* About this task *
An exact restatement of every record is required.

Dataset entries
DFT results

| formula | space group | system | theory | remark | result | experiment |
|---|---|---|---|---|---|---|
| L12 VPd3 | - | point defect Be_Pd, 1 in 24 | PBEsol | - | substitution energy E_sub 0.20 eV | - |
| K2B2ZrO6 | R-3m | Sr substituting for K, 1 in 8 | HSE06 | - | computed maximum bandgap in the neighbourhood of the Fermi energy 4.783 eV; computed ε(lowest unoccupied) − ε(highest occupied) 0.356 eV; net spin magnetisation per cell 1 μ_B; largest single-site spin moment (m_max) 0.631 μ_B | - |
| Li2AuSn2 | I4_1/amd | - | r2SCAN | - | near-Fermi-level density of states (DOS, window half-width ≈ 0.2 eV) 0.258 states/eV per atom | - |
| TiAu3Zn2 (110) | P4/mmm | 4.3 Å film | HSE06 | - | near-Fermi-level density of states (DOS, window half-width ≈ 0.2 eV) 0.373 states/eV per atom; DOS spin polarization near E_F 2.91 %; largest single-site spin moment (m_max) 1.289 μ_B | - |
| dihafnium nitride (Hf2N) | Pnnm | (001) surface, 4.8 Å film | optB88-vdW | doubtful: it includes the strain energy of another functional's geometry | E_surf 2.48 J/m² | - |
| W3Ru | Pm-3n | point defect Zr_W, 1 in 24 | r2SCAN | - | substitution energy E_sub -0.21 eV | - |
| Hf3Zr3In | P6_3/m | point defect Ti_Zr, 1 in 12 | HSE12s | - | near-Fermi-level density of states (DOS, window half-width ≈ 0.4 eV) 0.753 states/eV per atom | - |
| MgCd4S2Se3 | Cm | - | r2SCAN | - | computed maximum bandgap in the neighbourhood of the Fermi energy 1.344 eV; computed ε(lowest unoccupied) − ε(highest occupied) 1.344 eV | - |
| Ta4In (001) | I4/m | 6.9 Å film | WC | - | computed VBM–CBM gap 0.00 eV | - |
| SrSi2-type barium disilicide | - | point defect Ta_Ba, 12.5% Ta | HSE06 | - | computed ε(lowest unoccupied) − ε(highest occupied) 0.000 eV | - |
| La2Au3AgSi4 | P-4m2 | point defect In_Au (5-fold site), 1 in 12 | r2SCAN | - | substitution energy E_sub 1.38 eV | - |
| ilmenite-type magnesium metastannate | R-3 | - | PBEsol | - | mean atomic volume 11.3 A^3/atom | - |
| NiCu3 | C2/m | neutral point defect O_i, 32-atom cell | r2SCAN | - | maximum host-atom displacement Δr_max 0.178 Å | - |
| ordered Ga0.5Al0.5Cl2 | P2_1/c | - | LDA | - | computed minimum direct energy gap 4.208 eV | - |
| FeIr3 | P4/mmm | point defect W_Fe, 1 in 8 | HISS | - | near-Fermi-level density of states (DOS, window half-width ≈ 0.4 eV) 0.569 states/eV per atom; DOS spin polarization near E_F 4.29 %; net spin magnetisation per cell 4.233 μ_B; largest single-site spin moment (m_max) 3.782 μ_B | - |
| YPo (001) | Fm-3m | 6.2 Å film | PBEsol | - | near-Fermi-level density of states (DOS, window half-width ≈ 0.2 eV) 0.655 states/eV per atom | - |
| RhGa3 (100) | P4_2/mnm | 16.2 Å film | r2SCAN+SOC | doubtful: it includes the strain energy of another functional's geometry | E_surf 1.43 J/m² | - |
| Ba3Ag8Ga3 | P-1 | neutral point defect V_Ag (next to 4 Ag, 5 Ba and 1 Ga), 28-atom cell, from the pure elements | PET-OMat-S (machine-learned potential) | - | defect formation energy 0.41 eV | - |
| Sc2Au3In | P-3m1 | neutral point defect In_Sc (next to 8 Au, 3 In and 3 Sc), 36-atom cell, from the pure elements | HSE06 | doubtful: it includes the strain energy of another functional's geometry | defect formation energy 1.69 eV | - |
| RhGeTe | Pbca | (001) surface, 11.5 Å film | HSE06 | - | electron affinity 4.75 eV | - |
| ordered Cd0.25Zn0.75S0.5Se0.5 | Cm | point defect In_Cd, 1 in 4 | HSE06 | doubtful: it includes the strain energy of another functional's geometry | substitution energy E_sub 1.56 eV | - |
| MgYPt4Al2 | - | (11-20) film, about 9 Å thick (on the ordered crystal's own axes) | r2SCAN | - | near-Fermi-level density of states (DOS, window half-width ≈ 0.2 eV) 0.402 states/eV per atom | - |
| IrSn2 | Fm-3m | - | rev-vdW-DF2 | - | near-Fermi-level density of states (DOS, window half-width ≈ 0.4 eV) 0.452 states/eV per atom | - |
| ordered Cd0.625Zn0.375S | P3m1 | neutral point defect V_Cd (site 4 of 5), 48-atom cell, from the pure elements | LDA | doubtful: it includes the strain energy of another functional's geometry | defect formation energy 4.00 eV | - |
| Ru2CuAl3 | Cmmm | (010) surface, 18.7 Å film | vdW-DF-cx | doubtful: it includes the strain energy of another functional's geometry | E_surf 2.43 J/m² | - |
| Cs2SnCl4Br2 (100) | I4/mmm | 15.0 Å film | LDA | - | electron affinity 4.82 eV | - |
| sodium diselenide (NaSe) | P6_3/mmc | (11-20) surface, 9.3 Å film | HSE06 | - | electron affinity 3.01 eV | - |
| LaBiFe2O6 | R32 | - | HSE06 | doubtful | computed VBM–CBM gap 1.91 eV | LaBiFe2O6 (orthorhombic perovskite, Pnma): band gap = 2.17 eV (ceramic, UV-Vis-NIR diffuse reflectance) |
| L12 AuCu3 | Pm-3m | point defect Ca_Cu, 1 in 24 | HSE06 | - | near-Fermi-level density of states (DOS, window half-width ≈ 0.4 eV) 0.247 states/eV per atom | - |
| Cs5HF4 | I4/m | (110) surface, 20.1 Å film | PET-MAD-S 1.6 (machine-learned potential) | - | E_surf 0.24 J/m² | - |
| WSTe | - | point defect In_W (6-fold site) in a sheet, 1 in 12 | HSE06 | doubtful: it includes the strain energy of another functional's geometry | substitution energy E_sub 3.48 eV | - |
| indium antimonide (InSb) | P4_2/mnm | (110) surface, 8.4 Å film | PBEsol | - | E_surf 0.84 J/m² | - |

* Response area *
DFT results

| formula | space group | system | theory | remark | result | experiment |
|---|---|---|---|---|---|---|
| L12 VPd3 | - | point defect Be_Pd, 1 in 24 | PBEsol | - | substitution energy E_sub 0.20 eV | - |
| K2B2ZrO6 | R-3m | Sr substituting for K, 1 in 8 | HSE06 | - | computed maximum bandgap in the neighbourhood of the Fermi energy 4.783 eV; computed ε(lowest unoccupied) − ε(highest occupied) 0.356 eV; net spin magnetisation per cell 1 μ_B; largest single-site spin moment (m_max) 0.631 μ_B | - |
| Li2AuSn2 | I4_1/amd | - | r2SCAN | - | near-Fermi-level density of states (DOS, window half-width ≈ 0.2 eV) 0.258 states/eV per atom | - |
| TiAu3Zn2 (110) | P4/mmm | 4.3 Å film | HSE06 | - | near-Fermi-level density of states (DOS, window half-width ≈ 0.2 eV) 0.373 states/eV per atom; DOS spin polarization near E_F 2.91 %; largest single-site spin moment (m_max) 1.289 μ_B | - |
| dihafnium nitride (Hf2N) | Pnnm | (001) surface, 4.8 Å film | optB88-vdW | doubtful: it includes the strain energy of another functional's geometry | E_surf 2.48 J/m² | - |
| W3Ru | Pm-3n | point defect Zr_W, 1 in 24 | r2SCAN | - | substitution energy E_sub -0.21 eV | - |
| Hf3Zr3In | P6_3/m | point defect Ti_Zr, 1 in 12 | HSE12s | - | near-Fermi-level density of states (DOS, window half-width ≈ 0.4 eV) 0.753 states/eV per atom | - |
| MgCd4S2Se3 | Cm | - | r2SCAN | - | computed maximum bandgap in the neighbourhood of the Fermi energy 1.344 eV; computed ε(lowest unoccupied) − ε(highest occupied) 1.344 eV | - |
| Ta4In (001) | I4/m | 6.9 Å film | WC | - | computed VBM–CBM gap 0.00 eV | - |
| SrSi2-type barium disilicide | - | point defect Ta_Ba, 12.5% Ta | HSE06 | - | computed ε(lowest unoccupied) − ε(highest occupied) 0.000 eV | - |
| La2Au3AgSi4 | P-4m2 | point defect In_Au (5-fold site), 1 in 12 | r2SCAN | - | substitution energy E_sub 1.38 eV | - |
| ilmenite-type magnesium metastannate | R-3 | - | PBEsol | - | mean atomic volume 11.3 A^3/atom | - |
| NiCu3 | C2/m | neutral point defect O_i, 32-atom cell | r2SCAN | - | maximum host-atom displacement Δr_max 0.178 Å | - |
| ordered Ga0.5Al0.5Cl2 | P2_1/c | - | LDA | - | computed minimum direct energy gap 4.208 eV | - |
| FeIr3 | P4/mmm | point defect W_Fe, 1 in 8 | HISS | - | near-Fermi-level density of states (DOS, window half-width ≈ 0.4 eV) 0.569 states/eV per atom; DOS spin polarization near E_F 4.29 %; net spin magnetisation per cell 4.233 μ_B; largest single-site spin moment (m_max) 3.782 μ_B | - |
| YPo (001) | Fm-3m | 6.2 Å film | PBEsol | - | near-Fermi-level density of states (DOS, window half-width ≈ 0.2 eV) 0.655 states/eV per atom | - |
| RhGa3 (100) | P4_2/mnm | 16.2 Å film | r2SCAN+SOC | doubtful: it includes the strain energy of another functional's geometry | E_surf 1.43 J/m² | - |
| Ba3Ag8Ga3 | P-1 | neutral point defect V_Ag (next to 4 Ag, 5 Ba and 1 Ga), 28-atom cell, from the pure elements | PET-OMat-S (machine-learned potential) | - | defect formation energy 0.41 eV | - |
| Sc2Au3In | P-3m1 | neutral point defect In_Sc (next to 8 Au, 3 In and 3 Sc), 36-atom cell, from the pure elements | HSE06 | doubtful: it includes the strain energy of another functional's geometry | defect formation energy 1.69 eV | - |
| RhGeTe | Pbca | (001) surface, 11.5 Å film | HSE06 | - | electron affinity 4.75 eV | - |
| ordered Cd0.25Zn0.75S0.5Se0.5 | Cm | point defect In_Cd, 1 in 4 | HSE06 | doubtful: it includes the strain energy of another functional's geometry | substitution energy E_sub 1.56 eV | - |
| MgYPt4Al2 | - | (11-20) film, about 9 Å thick (on the ordered crystal's own axes) | r2SCAN | - | near-Fermi-level density of states (DOS, window half-width ≈ 0.2 eV) 0.402 states/eV per atom | - |
| IrSn2 | Fm-3m | - | rev-vdW-DF2 | - | near-Fermi-level density of states (DOS, window half-width ≈ 0.4 eV) 0.452 states/eV per atom | - |
| ordered Cd0.625Zn0.375S | P3m1 | neutral point defect V_Cd (site 4 of 5), 48-atom cell, from the pure elements | LDA | doubtful: it includes the strain energy of another functional's geometry | defect formation energy 4.00 eV | - |
| Ru2CuAl3 | Cmmm | (010) surface, 18.7 Å film | vdW-DF-cx | doubtful: it includes the strain energy of another functional's geometry | E_surf 2.43 J/m² | - |
| Cs2SnCl4Br2 (100) | I4/mmm | 15.0 Å film | LDA | - | electron affinity 4.82 eV | - |
| sodium diselenide (NaSe) | P6_3/mmc | (11-20) surface, 9.3 Å film | HSE06 | - | electron affinity 3.01 eV | - |
| LaBiFe2O6 | R32 | - | HSE06 | doubtful | computed VBM–CBM gap 1.91 eV | LaBiFe2O6 (orthorhombic perovskite, Pnma): band gap = 2.17 eV (ceramic, UV-Vis-NIR diffuse reflectance) |
| L12 AuCu3 | Pm-3m | point defect Ca_Cu, 1 in 24 | HSE06 | - | near-Fermi-level density of states (DOS, window half-width ≈ 0.4 eV) 0.247 states/eV per atom | - |
| Cs5HF4 | I4/m | (110) surface, 20.1 Å film | PET-MAD-S 1.6 (machine-learned potential) | - | E_surf 0.24 J/m² | - |
| WSTe | - | point defect In_W (6-fold site) in a sheet, 1 in 12 | HSE06 | doubtful: it includes the strain energy of another functional's geometry | substitution energy E_sub 3.48 eV | - |
| indium antimonide (InSb) | P4_2/mnm | (110) surface, 8.4 Å film | PBEsol | - | E_surf 0.84 J/m² | - |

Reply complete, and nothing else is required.